The product of the three body association reactions had exactly the same constituents as the reactants in both the chemical case and the anomalous chemistry case. For example, the product CO2 of the chemical association reaction has exactly the same atom constituents as the reactants adsorbed CO and O. The CO2 was in in a low energy state because the energy was measured and accounted for. The energy would become heat within 10 femtoseconds if the diode did not convert it into electricity.

A similar situation is observed in descriptions of anomalous chemistry experiments. The products of the association of reactants, such as a proton with nickel-62, or of two deuterium, or of cesium and deuterium mixtures, always had exactly the same number of protons and neutron constituents. The energy was only observed as heat. The reaction branches appeared to be “proton+e−*+Ni-62 gives Cu-63 and heat; deuteron+e−*+deuteron gives helium-4 and heat; Cs-137+4e−*+4 deuterons gave Pr-145.

The potential energy diagrams of the chemical case, as in FIG. 4A, are essentially identical to those of the anomalous chemistry case, as in FIG. 4B and 4C. The mutually attracting potential 402 between the two massive reactants 401 and 405 is plotted versus the separation 406 between them. They can associate by tunneling 403. The electron between them 404 is associated with a reactant 405.

We should therefore expect the same result when we combine the nuclei of two chemicals when one is an atom quasiparticle and the other is another positively charged nucleus.
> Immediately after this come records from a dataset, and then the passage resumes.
Relaxed surfaces of LuTe4CuZn2 (R3m)

Miller indices refer to the conventional cell with roughly a = 4.3 Å, c = 41.6 Å. A slab's termination, or an adsorbate's site, needn't be the most stable one. Unless it was free, the lattice is the bulk crystal's, which may come from another functional.

A (0 1 -1 14) slab (5 Cu, 5 Lu, 20 Te and 10 Zn atoms), relaxed in r2SCAN+rVV10 with the first 11 atoms held:
40
Lattice="4.2838 0 0 0 22.1625 0 0 0 25.6671" pbc="T T F"
Cu 0 18.89 10.941
Te 2.142 17.433 11.099
Te 0 10.44 12.252
Zn 2.142 5.875 12.483
Te 0 4.384 12.599
Lu 2.142 12.445 12.78
Zn 2.142 21.983 12.831
Te 0 20.482 12.933
Cu 2.142 15.992 13.257
Te 0 14.535 13.415
Te 2.142 7.541 14.568
Te 0 16.165 7.532
Te 0 10.048 7.757
Te 0 4.007 8.142
Lu 2.142 18.084 8.293
Zn 2.142 11.269 8.443
Te 0 20.17 8.554
Zn 2.142 5.235 8.793
Cu 2.142 21.243 9.284
Te 2.142 13.347 9.942
Zn 0 8.828 10.07
Te 2.142 7.341 10.313
Zn 0 2.699 10.45
Lu 0 15.392 10.366
Te 2.142 1.203 10.6
Te 2.142 1.53 14.9
Zn 0 3.051 14.917
Lu 0 9.587 15.082
Te 2.142 17.615 15.212
Zn 0 19.151 15.241
Cu 0 13.204 15.683
Te 2.142 11.665 15.771
Zn 2.142 21.792 16.65
Zn 2.142 15.749 16.987
Te 0 4.504 17.156
Lu 2.142 6.466 17.232
Cu 2.142 9.561 17.199
Te 0 20.622 17.434
Te 0 14.596 17.808
Te 0 8.6 18.173

A (11-20) slab (5 Cu, 5 Lu, 20 Te and 10 Zn atoms), relaxed in r2SCAN+rVV10:
40
Lattice="7.4198 0 0 2.4733 13.8364 0 0 0 23.8076" pbc="T T F"
Te 2.534 5.207 7.384
Te 7.431 8.726 7.417
Te 4.797 12.261 7.381
Te 5.006 1.561 7.465
Lu 9.809 13.755 8.041
Zn 7.718 6.219 8.139
Zn 5.207 9.804 8.131
Cu 2.961 2.882 8.212
Cu 6.074 2.465 9.62
Zn 3.613 5.918 9.646
Lu 6.119 13.819 9.642
Te 6.093 5.036 9.748
Zn 8.527 9.327 9.699
Te 1.214 1.847 9.784
Te 3.625 8.609 9.764
Te 8.525 12.036 9.891
Te 4.919 1.722 11.904
Cu 2.501 2.624 11.904
Te 2.434 5.162 11.904
Zn 7.318 5.882 11.904
Te 7.312 8.567 11.904
Zn 4.84 9.489 11.904
Te 4.914 12.162 11.904
Lu 9.866 13.814 11.904
Te 8.525 12.036 13.917
Te 1.214 1.847 14.023
Te 3.625 8.609 14.044
Te 6.093 5.036 14.06
Zn 8.527 9.327 14.109
Cu 6.074 2.465 14.187
Zn 3.613 5.918 14.161
Lu 6.119 13.819 14.165
Cu 2.961 2.882 15.595
Zn 7.718 6.219 15.668
Zn 5.207 9.804 15.676
Lu 9.809 13.755 15.766
Te 5.006 1.561 16.343
Te 2.534 5.207 16.424
Te 7.431 8.726 16.39
Te 4.797 12.261 16.426

A (0001) slab (1 Cu, 1 Lu, 4 Te and 2 Zn atoms), relaxed in r2SCAN+rVV10 with the first 3 atoms held:
8
Lattice="4.2838 0 0 -2.1419 3.7099 0 0 0 26.526" pbc="T T F"
Te 2.142 1.237 11.145
Zn 0 2.473 11.985
Te 0 2.473 14.654
Te 0 0 7.529
Zn 2.142 1.237 8.371
Lu 0 0 16.262
Cu 0 2.473 17.701
Te 2.142 1.237 18.368

A (0 1 -1 11) slab (4 Cu, 4 Lu, 16 Te and 8 Zn atoms), relaxed in r2SCAN+rVV10 with the first 12 atoms held:
32
Lattice="4.2838 0 0 2.1419 19.4032 0 0 0 25.2996" pbc="T T F"
Cu 2.142 2.173 10.601
Te 4.284 0.745 10.931
Zn 4.284 11.439 11.039
Te 2.142 9.973 11.332
Zn 4.284 5.47 12.107
Te 2.142 3.992 12.389
Te 4.284 13.343 12.911
Lu 2.142 15.397 13.196
Cu 2.142 18.975 13.246
Te 4.284 17.548 13.576
Zn 2.142 8.838 13.685
Te 4.284 7.372 13.978
Te 4.284 18.382 7.562
Te 2.142 3.095 8.006
Lu 4.284 0.94 8.07
Te 4.284 12.349 8.561
Cu 4.284 4.003 8.938
Zn 2.142 13.653 9.07
Te 4.284 6.459 9.572
Zn 2.142 7.739 10.102
Te 2.142 15.928 10.248
Lu 4.284 17.982 10.509
Zn 2.142 2.909 14.864
Te 4.284 1.401 15.004
Te 2.142 10.608 15.696
Lu 4.284 12.621 15.676
Zn 4.284 5.688 15.946
Cu 4.284 16.283 15.913
Te 2.142 14.754 16.173
Te 2.142 4.64 16.86
Zn 2.142 19.053 16.928
Te 4.284 17.99 17.822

The result should be a single electron ejected with excess energy typically in the range of 5 to 25 million electron volts, compared to the chemical energy of about 3 to 4 electron volts. In principle, this means we could harvest 25 million units of electrical energy from an electro-nuclear battery or energy source, compared to chemical's 3 or 4.

However, this nuclear process cannot happen at all. The electron has too low a mass. Its Heisenberg repulsive force is higher and greater than the available nuclear attractive force when the electron is confined to a nuclear dimension of the product nucleus. The process can only happen if the electron quasiparticles acquire an elevated effective mass. An elevated effective mass would result in less repulsive force. This reaction branch is “turned OFF” by a low value of effective mass, m*. The chemical reaction of FIG. 2 is “turned ON” by a high value of m*, well above threshold.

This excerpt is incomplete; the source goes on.